How to use shared weights in different layers of a model

Dongyue_Oliver · February 27, 2020, 9:06am

I am trying to share the weights in different layers in one model. Please take a look at this example code:

this code tries to share weights in fc1 and some parts of fc2

import torch
import torch.nn as nn
import torch.optim as optim

class testModule(nn.Module):

    def __init__(self):
        super(testModule, self).__init__()
        self.fc1 = nn.Linear(5, 10, bias=True)
        self.fc2 = nn.Linear(10, 10, bias=False)

        self.shared_weights = nn.Parameter(torch.randn(10, 5), requires_grad=True)

    def forward(self, x):
        x = self.fc1(x)
        x = self.fc2(x)
        return x

    def share_weight(self):
        index = [1, 3, 5, 7, 9]
        self.fc1.weight.data = self.shared_weights
        self.fc2.weight.data[:, index] = self.shared_weights

After calling the .share_weight() method and training, the weight in fc1.weight and fc2.weight[:, index] become different.

Why would this happen and what is the behavior behind assigning weight.data as another tensor. How could I reach the goal of sharing fc1.weight and fc2.weight[:, index] in training.

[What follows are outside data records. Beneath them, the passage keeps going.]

Computed values

With GGA-PBEsol, we obtain for orthorhombic Au5In [Pmm2] a V/N of 17.8 A^3/atom. Calculations on trigonal SnGe2Te3 [P-3m1] (-1% equibiaxial strain in (0001)) with GGA-PBE yield a V/N of 28.6 A^3/atom. With SevenNet-l3i5 (machine-learned potential), we obtain for Ga2Sn [P63/mmc] a V/N of 22.4 A^3/atom. Calculations on orthorhombic MnFeNi2 [Pmmm] with GGA-PBEsol yield a V/N of 10.9 A^3/atom. Calculations on orthorhombic Ta3VSe10 [Amm2] (pressure: 1 GPa) with GGA-PBEsol yield a V/N of 30.1 A^3/atom. With GGA-PBE, we obtain for monoclinic HfZrTi2Ir4Si4 [Pm] a V/N of 15.4 A^3/atom. Calculations on Ru9Rh [P-6m2] (-1% biaxial strain in the (0001) plane) with GFN1-xTB (tight binding) yield a V/N of 13.9 A^3/atom. With GGA-PBEsol, we obtain for 24R-SiC [R3m] a V/N of 10.5 A^3/atom. Experimentally, it has a volume of 10.37 Å³/atom (24-layer polytype, diffraction). With SevenNet-l3i5 (machine-learned potential), we obtain for KNaFeF4 [Amm2] a V/N of 15.7 A^3/atom. Calculations on orthorhombic ScSn2BiO6 [Amm2] with SevenNet-0 (machine-learned potential) yield a V/N of 15.8 A^3/atom. With MACE-MPA-0 (machine-learned potential), we obtain for rhombohedral HgGeSb2 [R3m] (uniaxial strain ε = +0.8% along [0001]) a V/N of 33.5 A^3/atom. With GFN1-xTB (tight binding), we obtain for tetragonal In4NPAs2 [P-42m] (pressure: 2 GPa) a V/N of 23.7 A^3/atom. With SevenNet-l3i5 (machine-learned potential), we obtain for cubic Ba2ZrHfO6 [Fm-3m] a V/N of 15.1 A^3/atom. Calculations on monoclinic LaTaO4 (uniaxial strain ε = -0.75% along [100]) with GGA-PBEsol yield a V/N of 13.4 A^3/atom. Measurements on unstrained LaTaO4 (P21/c) find a volume of 13.58 Å³/atom (diffraction). With r²SCAN, we obtain for rhombohedral CuAuO2 [R-3m] a V/N of 14.2 A^3/atom. Calculations on tetragonal KBiHf2O6 [P4/mmm] with r²SCAN yield a V/N of 13.7 A^3/atom. With PET-OMat-S (machine-learned potential), we obtain for Hf2Zr2AuCu [C2/m] (-4.5% biaxial strain in the (010) plane) a V/N of 19.3 A^3/atom. Calculations on baddeleyite (ZrO2) with GGA-PBE yield a V/N of 11.9 A^3/atom. When ZrO2 (P21/c) is measured, the volume is 11.74 Å³/atom (diffraction). With GGA-PBEsol, we obtain for Au [Fm-3m] (at 8 GPa) a V/N of 16.3 A^3/atom. Experiment gives Au (Fm-3m) at ambient pressure a volume of 16.88 Å³/atom (293 K, diffraction). Calculations on L12 Pt3Ga [Pm-3m] with GGA-PBE yield a V/N of 15.3 A^3/atom. When Pt3Ga (P4/mbm) is measured, the volume is 14.76 Å³/atom (diffraction). With LDA, we obtain for tetragonal LuBiAl2O6 [P4/mmm] a V/N of 9.9 A^3/atom. Calculations on Sn2TiTaO6 [Pmm2] (+1% biaxial strain in the (001) plane) with SevenNet-l3i5 (machine-learned potential) yield a V/N of 13.5 A^3/atom. Calculations on HfSi2O6 [C2] with PET-OMAD-S (machine-learned potential) yield a V/N of 15.5 A^3/atom. Calculations on trigonal Cu2GaAl2 [P3m1] with MACE-MPA-0 (machine-learned potential) yield a V/N of 15.0 A^3/atom.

LAK on r2SCAN geometries gives an O atom (bonded to 2 In, 1 Ga and 1 Zn; 1.85 Å from the defect) at interstitial H (charge +1; as a hydroxyl; nearest metals Zn at 2.2 Å, In at 2.6 Å, Ga at 2.7 Å, In at 2.8 Å and Ga at 2.9 Å) in InGaZnO4 in the amorphous phase (remark: such values missed their lab check; a learned potential made the glass) a ¹⁷O quadrupolar coupling constant C_Q of -3.57 MHz.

{"compound": "a-SiO2 with an OH site density of 4.1 sites/nm²", "system": "reaction OH* + aniline → NHPh* + H2O, surface cell area 1.45 nm², p = 10 Pa", "method": "transition-state theory on r²SCAN+rVV10", "remark": "this method missed its lab check on sticking probabilities; one patch of a glass that a learned potential made; the slab has a lower form", "Arrhenius activation energy of the reaction from the adsorbed state at 250 °C [eV]": 1.68, "log10 of the prefactor of the reaction from the adsorbed state in s⁻¹ at 250 °C": 11.9, "common logarithm of the forward reaction rate coefficient (per second, from the adsorbed state) at 250 °C": -4.3, "log k_b (base 10, backward reaction, s⁻¹) at 250 °C": 10.7, "log10 of the reactive sticking probability at 250 °C": -11.7}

albanD · February 27, 2020, 5:02pm

Hi,

.data is in the process of being removed and should not be used. As you have experienced, it only does very confusing things

You will need to have only nn.Parameters to be the true parameters and you will have to recompute other things at each forward:

import torch
import torch.nn as nn
import torch.optim as optim

class testModule(nn.Module):

    def __init__(self):
        super(testModule, self).__init__()
        self.fc1 = nn.Linear(5, 10, bias=True)
        self.fc2 = nn.Linear(10, 10, bias=False)

        # Remove the weights as we override them in the forward
        # so that they don't show up when calling .parameters()
        del self.fc1.weight
        del self.fc2.weight

        self.fc2_base_weights = nn.Parameter(torch.randn(10, 10))
        self.shared_weights = nn.Parameter(torch.randn(10, 5))

    def forward(self, x):
        # Update the weights
        index = [1, 3, 5, 7, 9]
        self.fc1.weight = self.shared_weights
        self.fc2.weight = self.fc2_base_weights.clone()
        self.fc2.weight[:, index] = self.shared_weights

        x = self.fc1(x)
        x = self.fc2(x)
        return x

    def _weight(self):

Dongyue_Oliver · February 28, 2020, 2:41am

Thank you! This way works!